Soccer indeed can stir up very strong emotions. Wars have been started or temporarily suspended as a result of soccer matches. People have died or been injured as a result of clashes between soccer fans, and some people have been known to commit suicide when their team did not win the World Cup. Players have been marginalized for the rest of their lives, retired, or even killed for failing to win a game or for committing a crucial mistake that led to the loss of a game. Referees have had to go into hiding for making a call considered unfair.

The lives of entire groups of people around the globe revolve around the performance of their favorite teams, and the productivity of entire regions in certain countries goes up or down depending on whether the local soccer team wins. Certain teams and specific players have become legends. Their names and their feats are enshrined in museums and celebrated in word and song. Certain infamous games or goals or other events during the game where a team was "cheated" of a win, linger in the collective consciousness of countries decades after the fact. Some are even still discussed and analyzed nowadays with computer technology applied to ancient archival footage.

When the national teams play in a World Cup all the activity in certain countries comes to a halt. The streets become deserted. No one works, including the police, which is not a problem because all the criminals are also watching the game. If the team wins there is a huge celebration with people stopping traffic and dancing in the streets. If the team loses the whole country goes into a long period of mourning as though a national catastrophe had occurred.

So many people ask themselves: What is it with Americans? Why haven't they caught the soccer bug like everyone else? Why do they prefer this sport the rest of the world calls "American Football" over soccer? This question is even more relevant if you consider that soccer is the most popular (even more than football) youth participation sport in the United States up to the age of 13.

I have investigated a little and have found that several explanations have been proposed ranging from the plausible to the whimsical. Let's take a look.

1) Not enough scoring

Americans say that watching soccer is like having fun watching the grass grow. They claim that there is not enough scoring for the amount of time that one spends watching the actual game.

The average number of total goals per game in world cup soccer from 1990 onward is about 2 to 3, whereas the average number of touchdowns per NFL football game has seen an uptick in recent years and was 4.92 in 2011. So there are more touchdowns per game in football than goals in soccer. But of course football is not a game of touchdowns; football is a game of points. Each touchdown is 6 points but you also have the option of kicking a field goal for 3 points (of course after a touchdown a team can go for the extra point kick or the 2 point conversion, but this is only after a touchdown). So in this aspect football does have an additional scoring mechanism besides touchdowns that makes it difficult for a game to end up scoreless. The last scoreless game in NFL history was back in 1943, whereas scoreless games in soccer are quite common. To this consideration you also have to add game times. In professional soccer you have 2 halves of 45 minutes for a total of 90 minutes of game time whereas professional football has 4 quarters of 15 minutes each for a total of 60 minutes of game time.

PROBLEM REQUIREMENTS
According to the text about soccer and Americans, in what year was the last scoreless game in NFL history? Please answer in a few words.

DATA SHOWN

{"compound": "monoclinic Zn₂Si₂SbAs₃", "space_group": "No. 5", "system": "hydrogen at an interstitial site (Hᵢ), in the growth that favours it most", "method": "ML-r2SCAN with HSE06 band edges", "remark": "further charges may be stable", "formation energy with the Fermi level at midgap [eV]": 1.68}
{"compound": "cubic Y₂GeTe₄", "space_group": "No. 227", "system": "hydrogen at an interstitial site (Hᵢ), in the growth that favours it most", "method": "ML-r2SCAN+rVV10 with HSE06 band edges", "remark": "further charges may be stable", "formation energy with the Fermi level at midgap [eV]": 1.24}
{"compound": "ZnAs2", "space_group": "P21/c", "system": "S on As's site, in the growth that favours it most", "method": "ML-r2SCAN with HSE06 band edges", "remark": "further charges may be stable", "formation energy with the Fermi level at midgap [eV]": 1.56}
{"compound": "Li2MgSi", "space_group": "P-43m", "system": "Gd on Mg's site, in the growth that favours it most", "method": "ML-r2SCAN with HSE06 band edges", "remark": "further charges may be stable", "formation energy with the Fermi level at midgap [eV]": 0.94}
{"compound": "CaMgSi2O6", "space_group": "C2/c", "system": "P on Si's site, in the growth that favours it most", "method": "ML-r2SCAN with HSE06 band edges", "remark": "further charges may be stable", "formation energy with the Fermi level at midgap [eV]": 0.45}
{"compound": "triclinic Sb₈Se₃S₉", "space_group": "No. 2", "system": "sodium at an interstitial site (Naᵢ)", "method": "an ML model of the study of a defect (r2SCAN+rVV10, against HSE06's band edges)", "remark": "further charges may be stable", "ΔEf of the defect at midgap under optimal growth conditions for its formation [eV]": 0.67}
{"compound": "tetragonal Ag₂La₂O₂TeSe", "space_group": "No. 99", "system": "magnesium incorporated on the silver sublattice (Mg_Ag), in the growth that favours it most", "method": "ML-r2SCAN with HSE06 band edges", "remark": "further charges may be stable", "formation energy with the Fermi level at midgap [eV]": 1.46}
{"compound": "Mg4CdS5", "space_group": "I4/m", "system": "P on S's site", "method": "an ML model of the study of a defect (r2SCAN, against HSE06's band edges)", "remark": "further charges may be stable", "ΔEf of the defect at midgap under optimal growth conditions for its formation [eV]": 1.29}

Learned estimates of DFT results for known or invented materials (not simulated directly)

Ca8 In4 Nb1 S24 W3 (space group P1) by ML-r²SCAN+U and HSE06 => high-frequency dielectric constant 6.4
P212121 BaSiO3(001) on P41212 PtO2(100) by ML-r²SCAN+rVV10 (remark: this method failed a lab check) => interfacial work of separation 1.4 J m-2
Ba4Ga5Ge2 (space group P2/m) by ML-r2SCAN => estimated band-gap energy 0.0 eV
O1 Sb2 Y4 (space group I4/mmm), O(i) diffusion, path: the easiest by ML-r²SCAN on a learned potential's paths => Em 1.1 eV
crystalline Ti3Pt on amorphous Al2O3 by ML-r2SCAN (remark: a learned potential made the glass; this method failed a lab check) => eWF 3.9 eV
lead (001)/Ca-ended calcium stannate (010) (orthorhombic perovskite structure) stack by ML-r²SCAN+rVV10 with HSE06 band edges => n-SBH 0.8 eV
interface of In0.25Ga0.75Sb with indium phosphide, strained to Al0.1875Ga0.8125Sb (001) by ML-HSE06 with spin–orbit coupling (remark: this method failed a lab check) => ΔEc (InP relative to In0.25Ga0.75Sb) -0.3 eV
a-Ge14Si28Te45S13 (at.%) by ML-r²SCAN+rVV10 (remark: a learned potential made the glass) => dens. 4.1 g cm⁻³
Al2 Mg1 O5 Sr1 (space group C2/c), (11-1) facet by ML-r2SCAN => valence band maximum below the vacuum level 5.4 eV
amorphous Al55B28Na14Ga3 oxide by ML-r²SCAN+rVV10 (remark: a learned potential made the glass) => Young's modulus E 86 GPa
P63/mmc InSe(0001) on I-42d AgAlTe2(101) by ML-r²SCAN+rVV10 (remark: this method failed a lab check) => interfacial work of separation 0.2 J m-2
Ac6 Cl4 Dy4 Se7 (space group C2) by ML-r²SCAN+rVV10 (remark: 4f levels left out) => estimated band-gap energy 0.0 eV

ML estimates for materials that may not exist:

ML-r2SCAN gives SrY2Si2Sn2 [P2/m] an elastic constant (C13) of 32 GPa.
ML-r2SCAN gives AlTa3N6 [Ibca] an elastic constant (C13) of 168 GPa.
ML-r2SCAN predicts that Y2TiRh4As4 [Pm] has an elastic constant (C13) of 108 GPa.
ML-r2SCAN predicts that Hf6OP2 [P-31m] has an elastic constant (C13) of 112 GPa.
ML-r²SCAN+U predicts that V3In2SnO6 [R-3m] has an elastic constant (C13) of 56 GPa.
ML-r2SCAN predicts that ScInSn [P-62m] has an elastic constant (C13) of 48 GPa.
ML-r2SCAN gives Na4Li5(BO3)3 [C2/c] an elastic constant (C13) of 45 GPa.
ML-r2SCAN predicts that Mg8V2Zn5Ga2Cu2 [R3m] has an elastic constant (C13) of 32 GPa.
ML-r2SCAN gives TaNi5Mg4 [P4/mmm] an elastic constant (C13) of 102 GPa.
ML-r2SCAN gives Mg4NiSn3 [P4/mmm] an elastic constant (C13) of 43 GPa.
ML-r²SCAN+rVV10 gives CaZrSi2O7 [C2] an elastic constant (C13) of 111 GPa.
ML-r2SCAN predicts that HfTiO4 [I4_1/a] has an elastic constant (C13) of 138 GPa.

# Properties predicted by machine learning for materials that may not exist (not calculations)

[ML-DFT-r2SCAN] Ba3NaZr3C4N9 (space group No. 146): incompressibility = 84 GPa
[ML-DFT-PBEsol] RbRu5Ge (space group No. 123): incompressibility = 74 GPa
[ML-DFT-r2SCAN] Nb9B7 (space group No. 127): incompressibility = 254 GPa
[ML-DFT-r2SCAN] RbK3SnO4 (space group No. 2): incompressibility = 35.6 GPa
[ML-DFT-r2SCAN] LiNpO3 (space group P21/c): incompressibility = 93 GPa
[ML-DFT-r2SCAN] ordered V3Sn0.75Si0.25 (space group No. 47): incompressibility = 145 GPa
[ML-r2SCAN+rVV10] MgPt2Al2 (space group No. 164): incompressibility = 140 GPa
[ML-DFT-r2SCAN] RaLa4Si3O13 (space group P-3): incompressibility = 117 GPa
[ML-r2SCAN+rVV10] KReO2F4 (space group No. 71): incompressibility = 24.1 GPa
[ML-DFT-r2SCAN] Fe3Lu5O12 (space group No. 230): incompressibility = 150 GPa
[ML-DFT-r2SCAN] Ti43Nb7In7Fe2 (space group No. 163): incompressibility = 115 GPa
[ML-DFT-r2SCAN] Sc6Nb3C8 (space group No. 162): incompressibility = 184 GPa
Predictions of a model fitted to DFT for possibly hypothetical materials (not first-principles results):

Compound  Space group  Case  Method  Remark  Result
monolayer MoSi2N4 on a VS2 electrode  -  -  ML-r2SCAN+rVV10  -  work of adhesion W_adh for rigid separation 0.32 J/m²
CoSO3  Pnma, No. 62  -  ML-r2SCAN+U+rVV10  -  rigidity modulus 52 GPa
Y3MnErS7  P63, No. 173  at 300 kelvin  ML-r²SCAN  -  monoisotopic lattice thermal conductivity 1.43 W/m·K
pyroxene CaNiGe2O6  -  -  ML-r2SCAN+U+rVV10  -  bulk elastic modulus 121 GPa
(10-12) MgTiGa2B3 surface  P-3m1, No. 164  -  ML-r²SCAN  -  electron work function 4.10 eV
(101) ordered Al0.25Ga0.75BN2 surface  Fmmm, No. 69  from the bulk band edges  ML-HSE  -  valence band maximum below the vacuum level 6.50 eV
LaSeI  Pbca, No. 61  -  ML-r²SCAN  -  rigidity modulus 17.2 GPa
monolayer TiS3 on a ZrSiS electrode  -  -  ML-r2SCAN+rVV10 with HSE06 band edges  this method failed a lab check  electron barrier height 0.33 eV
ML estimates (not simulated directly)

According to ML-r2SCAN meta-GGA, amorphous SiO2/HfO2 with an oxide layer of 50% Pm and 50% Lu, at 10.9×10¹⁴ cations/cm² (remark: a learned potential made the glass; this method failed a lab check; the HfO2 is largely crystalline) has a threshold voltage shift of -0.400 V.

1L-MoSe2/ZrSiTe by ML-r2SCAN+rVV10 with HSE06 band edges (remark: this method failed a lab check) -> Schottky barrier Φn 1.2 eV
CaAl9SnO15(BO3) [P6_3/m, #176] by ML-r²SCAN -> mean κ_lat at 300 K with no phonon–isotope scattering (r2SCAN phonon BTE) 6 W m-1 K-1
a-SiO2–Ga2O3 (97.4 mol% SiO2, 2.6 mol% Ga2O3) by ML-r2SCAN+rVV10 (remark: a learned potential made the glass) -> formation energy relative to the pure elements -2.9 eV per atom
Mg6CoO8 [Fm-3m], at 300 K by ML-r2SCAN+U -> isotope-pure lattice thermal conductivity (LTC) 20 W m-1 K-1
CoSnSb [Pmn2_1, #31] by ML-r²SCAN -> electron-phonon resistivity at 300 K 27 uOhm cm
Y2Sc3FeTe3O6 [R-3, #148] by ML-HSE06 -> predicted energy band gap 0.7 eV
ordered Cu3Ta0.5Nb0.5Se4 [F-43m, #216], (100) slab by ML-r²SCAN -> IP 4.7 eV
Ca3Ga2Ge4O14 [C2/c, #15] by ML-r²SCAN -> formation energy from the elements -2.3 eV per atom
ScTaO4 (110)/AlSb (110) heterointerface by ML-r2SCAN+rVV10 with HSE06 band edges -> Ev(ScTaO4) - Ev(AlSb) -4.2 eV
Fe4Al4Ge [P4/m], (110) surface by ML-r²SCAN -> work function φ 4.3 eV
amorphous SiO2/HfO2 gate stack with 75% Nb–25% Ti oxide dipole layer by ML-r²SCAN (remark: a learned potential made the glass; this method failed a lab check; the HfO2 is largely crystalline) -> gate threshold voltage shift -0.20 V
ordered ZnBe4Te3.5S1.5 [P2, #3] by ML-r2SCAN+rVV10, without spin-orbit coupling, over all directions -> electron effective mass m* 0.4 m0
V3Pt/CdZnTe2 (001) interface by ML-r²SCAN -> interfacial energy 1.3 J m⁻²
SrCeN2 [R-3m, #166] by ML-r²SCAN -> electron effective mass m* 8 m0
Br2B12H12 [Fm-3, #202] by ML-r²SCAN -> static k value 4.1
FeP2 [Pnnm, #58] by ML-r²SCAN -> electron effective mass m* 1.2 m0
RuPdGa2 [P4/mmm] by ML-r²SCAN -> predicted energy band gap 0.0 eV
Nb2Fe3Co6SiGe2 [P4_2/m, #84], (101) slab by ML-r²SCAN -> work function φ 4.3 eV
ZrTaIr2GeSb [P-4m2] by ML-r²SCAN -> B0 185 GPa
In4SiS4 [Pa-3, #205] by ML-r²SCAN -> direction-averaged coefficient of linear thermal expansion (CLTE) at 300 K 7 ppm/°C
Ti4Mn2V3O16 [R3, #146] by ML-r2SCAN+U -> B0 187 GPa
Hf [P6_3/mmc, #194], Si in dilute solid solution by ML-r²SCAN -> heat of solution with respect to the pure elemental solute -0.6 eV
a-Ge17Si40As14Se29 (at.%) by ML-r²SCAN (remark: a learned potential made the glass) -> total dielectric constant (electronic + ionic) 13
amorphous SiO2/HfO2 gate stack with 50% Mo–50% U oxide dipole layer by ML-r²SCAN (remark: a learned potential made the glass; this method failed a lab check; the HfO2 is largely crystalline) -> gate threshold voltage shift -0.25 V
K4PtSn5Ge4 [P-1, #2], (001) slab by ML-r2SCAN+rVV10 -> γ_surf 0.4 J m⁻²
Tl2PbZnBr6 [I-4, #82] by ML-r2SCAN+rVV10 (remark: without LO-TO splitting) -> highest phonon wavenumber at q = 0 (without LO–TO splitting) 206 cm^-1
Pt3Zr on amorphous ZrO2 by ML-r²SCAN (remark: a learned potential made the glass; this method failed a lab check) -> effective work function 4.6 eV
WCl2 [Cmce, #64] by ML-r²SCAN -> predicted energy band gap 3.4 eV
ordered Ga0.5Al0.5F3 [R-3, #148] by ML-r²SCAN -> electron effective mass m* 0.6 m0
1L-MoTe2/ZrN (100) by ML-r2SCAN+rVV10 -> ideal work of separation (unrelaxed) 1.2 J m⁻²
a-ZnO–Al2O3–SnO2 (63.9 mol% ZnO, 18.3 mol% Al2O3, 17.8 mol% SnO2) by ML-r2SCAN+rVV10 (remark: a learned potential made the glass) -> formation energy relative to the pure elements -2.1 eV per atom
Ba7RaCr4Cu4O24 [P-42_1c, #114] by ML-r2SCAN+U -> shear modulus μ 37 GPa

...

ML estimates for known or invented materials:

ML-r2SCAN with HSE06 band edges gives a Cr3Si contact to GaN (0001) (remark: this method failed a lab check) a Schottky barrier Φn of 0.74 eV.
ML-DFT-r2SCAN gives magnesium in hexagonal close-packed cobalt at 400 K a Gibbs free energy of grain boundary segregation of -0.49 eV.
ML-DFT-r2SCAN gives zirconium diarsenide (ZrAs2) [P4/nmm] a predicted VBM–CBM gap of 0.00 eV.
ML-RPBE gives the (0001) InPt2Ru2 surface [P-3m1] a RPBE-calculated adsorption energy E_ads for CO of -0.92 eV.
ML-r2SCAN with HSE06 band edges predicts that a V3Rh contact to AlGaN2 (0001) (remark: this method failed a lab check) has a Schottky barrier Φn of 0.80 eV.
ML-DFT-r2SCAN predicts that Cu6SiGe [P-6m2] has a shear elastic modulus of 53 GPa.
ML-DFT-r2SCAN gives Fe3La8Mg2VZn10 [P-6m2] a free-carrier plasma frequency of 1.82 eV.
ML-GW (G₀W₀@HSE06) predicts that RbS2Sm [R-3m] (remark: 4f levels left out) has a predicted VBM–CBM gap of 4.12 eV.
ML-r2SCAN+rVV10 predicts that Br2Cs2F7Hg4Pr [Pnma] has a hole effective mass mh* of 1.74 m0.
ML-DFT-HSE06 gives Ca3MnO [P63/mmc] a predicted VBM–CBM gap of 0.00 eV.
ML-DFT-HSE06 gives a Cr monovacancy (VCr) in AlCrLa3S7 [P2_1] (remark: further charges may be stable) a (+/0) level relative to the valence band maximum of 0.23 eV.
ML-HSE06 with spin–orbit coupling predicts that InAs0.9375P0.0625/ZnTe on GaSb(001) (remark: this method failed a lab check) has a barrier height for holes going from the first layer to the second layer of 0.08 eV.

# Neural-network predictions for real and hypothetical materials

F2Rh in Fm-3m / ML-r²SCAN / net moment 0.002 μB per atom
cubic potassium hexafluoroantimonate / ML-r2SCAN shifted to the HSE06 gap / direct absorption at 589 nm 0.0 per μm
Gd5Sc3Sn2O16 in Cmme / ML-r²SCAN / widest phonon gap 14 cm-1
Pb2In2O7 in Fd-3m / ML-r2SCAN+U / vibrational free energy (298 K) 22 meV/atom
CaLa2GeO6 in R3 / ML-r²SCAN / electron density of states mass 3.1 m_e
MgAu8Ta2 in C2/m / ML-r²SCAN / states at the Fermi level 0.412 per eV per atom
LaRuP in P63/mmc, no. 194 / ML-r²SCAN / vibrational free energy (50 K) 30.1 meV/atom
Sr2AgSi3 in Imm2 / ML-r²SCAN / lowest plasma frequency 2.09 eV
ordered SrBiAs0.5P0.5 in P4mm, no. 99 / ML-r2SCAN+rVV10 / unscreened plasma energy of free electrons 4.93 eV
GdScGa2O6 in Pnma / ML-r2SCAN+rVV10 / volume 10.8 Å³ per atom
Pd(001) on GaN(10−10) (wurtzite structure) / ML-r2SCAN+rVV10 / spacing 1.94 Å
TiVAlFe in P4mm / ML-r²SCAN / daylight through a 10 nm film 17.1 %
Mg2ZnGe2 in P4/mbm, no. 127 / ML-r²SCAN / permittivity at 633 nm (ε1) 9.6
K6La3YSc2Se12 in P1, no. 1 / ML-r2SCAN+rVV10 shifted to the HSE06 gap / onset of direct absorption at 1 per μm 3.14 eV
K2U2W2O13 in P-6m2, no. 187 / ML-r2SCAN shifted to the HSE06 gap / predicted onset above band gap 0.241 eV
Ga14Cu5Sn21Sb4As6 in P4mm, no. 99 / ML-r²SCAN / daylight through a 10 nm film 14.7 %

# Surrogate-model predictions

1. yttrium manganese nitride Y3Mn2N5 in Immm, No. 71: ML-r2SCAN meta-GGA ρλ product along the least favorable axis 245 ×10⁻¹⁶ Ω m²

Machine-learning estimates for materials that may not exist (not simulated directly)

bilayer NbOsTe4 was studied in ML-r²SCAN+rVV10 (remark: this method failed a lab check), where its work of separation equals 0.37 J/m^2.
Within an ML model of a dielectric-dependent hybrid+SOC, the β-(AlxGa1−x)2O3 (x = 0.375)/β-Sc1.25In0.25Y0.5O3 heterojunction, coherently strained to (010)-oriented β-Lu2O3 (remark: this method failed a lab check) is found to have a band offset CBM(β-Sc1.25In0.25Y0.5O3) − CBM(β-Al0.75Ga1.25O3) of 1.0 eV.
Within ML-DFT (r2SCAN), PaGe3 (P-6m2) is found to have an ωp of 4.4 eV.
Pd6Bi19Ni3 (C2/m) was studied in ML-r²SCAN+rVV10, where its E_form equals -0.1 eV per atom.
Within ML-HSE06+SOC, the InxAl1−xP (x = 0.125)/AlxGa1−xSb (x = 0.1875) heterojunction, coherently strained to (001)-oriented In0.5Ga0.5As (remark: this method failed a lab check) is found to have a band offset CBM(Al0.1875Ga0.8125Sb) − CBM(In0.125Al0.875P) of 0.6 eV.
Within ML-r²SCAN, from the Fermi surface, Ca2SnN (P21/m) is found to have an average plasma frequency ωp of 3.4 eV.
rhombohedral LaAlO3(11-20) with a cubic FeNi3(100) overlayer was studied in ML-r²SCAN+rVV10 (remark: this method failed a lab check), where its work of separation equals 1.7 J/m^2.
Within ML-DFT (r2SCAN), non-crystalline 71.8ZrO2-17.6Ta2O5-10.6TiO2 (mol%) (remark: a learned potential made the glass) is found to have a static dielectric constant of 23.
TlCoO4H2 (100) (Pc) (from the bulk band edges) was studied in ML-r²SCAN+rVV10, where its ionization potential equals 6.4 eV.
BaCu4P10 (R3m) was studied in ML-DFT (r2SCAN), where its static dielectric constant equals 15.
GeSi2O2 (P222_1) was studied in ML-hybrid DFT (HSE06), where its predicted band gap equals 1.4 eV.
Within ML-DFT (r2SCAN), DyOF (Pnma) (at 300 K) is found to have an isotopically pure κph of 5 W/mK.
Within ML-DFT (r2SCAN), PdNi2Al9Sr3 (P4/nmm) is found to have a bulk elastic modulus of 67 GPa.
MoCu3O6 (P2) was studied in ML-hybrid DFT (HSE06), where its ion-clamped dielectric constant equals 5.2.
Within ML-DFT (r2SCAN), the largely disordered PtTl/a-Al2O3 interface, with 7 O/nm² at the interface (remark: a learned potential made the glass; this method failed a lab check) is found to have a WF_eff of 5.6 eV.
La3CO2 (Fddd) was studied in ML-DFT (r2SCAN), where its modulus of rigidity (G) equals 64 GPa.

RESULT BELOW
In 1943.